Improving Ego-Cluster for Network Effect Measurement
Wentao Su, Weitao Duan
TL;DR
The paper tackles the challenge of measuring creator-side effects under network interference in large social networks. It introduces an enhanced Ego Cluster tool based on one-degree label propagation to form ego-centric clusters, enabling scalable cluster-level experiments that isolate creator-level impacts. Key contributions include a ~5× increase in cluster samples, faster runtimes via Spark, and a bias-correction framework for leftover traffic that improves measurement accuracy. A live deployment applied to a new feed-ranking model yielded a 5% lift in a creator-centric surrogate and a modest rise in creator activity, validating the approach's practical utility. Overall, the work provides a robust, scalable methodology for estimating network effects on creator metrics, with clear implications for accelerating creator-focused experimentation in large platforms.
Abstract
The network effect, wherein one user's activity impacts another user, is common in social network platforms.
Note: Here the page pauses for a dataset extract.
We ran r²SCAN on monoclinic O5TiTl2 (space group #12) (remark: no self-trapped carrier was found) and found that its stabilization energy due to electron self-trapping is 0.00 eV. We ran r2SCAN+rVV10 on rhombohedral strontium nitride fluoride (space group #166) and found that its G-modulus is 40 GPa and its Young's modulus is 100 GPa. When the (101) surface of Ag15MgCd8AlGe7Se32 (space group P1) is calculated with r²SCAN, the surface formation energy is 0.3 J/m^2. When orthorhombic CsPd3RhTe2 (space group #38) is calculated with r²SCAN, the mass density is 7.74 g/cc, the energy above the convex hull of competing phases is 95 meV atom⁻¹, the energy of cohesion is 3.69 eV atom⁻¹ and the density of states at the Fermi level is 0.60 per eV per atom. We ran the study of adsorption in HSE06 (starting from r2SCAN+rVV10's structures) on a monoclinic Cd2In2Te5(0 0 1) slab (space group #5) and found that its HSE06-calculated oxygen adsorption energy ΔE_O is 2.19 eV, its HSE06-calculated sulfur adsorption energy ΔE_S is 0.59 eV and its oxygen adsorption energy minus sulfur adsorption energy with the HSE06 hybrid functional is 1.59 eV. When RbInO2 (space group P3121) is calculated with r2SCAN+rVV10, the formation energy per atom is -1.6 eV atom⁻¹. We ran r²SCAN on hexagonal Co3Ni2Y (space group #191) and found that its mass density is 7.78 g/cc, its energy above the convex hull of competing phases is 49 meV atom⁻¹, its energy of cohesion is 4.75 eV atom⁻¹ and its density of states at the Fermi level is 0.90 per eV per atom. When orthorhombic K2S3SbSe2V (space group #62) is calculated with r2SCAN+rVV10, the magnetic moment per atom is 0.0 μB per atom. We ran r²SCAN on trigonal N21Na6Zr14 (space group #147) and found that its mass density is 5.20 g/cc, its energy above the convex hull of competing phases is 52 meV atom⁻¹, its energy of cohesion is 6.11 eV atom⁻¹ and its density of states at the Fermi level is 0.29 per eV per atom. When a neutral vacant antimony site in triclinic CF6NS3Sb (space group #2) (Sb-rich) is calculated with r2SCAN+rVV10, the formation energy E_f is 7.1 eV. When monoclinic indium sesquiselenide (space group #5) is calculated with r2SCAN+rVV10, the formation energy per atom is -0.7 eV atom⁻¹. When In2Se3 (phase not stated) is measured, the formation enthalpy is -82 kcal/mol (298 K). When Zn16Sn8Si8BiP31 (space group P1) is calculated with r2SCANh, the formation energy per atom is -0.3 eV atom⁻¹. We ran r²SCAN on BaThS3 (space group Pnma) and found that its calculated band gap Eg is 3.1 eV. We ran r²SCAN on a hexagonal Mo12N21Sc4(11-20) slab (space group #189) and found that its surface formation energy is 2.4 J/m^2. When a L12 MgPt3(1 1 0) slab is calculated with r²SCAN, the surface formation energy is 1.8 J/m^2. When triclinic AlGa6O28Si8Tc (space group #1) is calculated with r²SCAN, the mass density is 4.16 g/cc, the energy above the convex hull of competing phases is 72 meV atom⁻¹ and the energy of cohesion is 5.83 eV atom⁻¹. We ran HSE06 on triclinic AgO6VW (space group #2) and found that its calculated minimum direct energy gap is 2.64 eV. We ran band alignment (HSE06, as a correction to r2SCAN+rVV10) on the (11-20) surface of RbGeBr3 (space group R3c) (against: TiO2) (remark: a learned potential puts a cut that couldn't be used 0.07 J/m² lower) and found that its ΔEc vs rutile TiO2 (HSE06, most stable face) is 1.46 eV, its HSE06 valence band offset Ev(rutile TiO2) − Ev(material) is -3.31 eV and its lower of the electron and hole barriers from rutile TiO2 at the HSE06 level is -3.31 eV. We ran r²SCAN on tetragonal InLu2Si2 (space group #127) and found that its formation energy per atom is -0.6 eV atom⁻¹. We ran r²SCAN on a rhombohedral Al7Ta4U2(0001) slab (space group #166) (slab: large) and found that its E_ads(H) from r2SCAN is -0.31 eV. When monoclinic Ni8OSe15 (space group #8) is calculated with r²SCAN, the magnetic moment per atom is 0.0 μB per atom. When In3W2Te3Se4 (space group P-6) is calculated with HSE06, the calculated band gap Eg is 1.2 eV. When Ca on Sb's site in PtSnSbS4Cl3 (space group P-1) is calculated with the study of a defect (r2SCAN+rVV10, against HSE06's band edges), the defect formation energy E_f (EF at midgap, most favorable chemical potentials) is 0.68 eV. We ran r²SCAN on a triclinic GeO32Zr15(0 1 -1) slab (space group #1) and found that its surface formation energy is 1.2 J/m^2.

Many new features in social networks are specifically designed to create a network effect, enhancing user engagement. For instance, content creators tend to produce more when their articles and posts receive positive feedback from followers. This paper discusses a new cluster-level experimentation methodology for measuring creator-side metrics in the context of A/B experiments. The methodology is designed to address cases where the experiment randomization unit and the metric measurement unit differ. It is a crucial part of LinkedIn's overall strategy to foster a robust creator community and ecosystem. The method is developed based on widely-cited research at LinkedIn but significantly improves the efficiency and flexibility of the clustering algorithm. This improvement results in a stronger capability for measuring creator-side metrics and an increased velocity for creator-related experiments.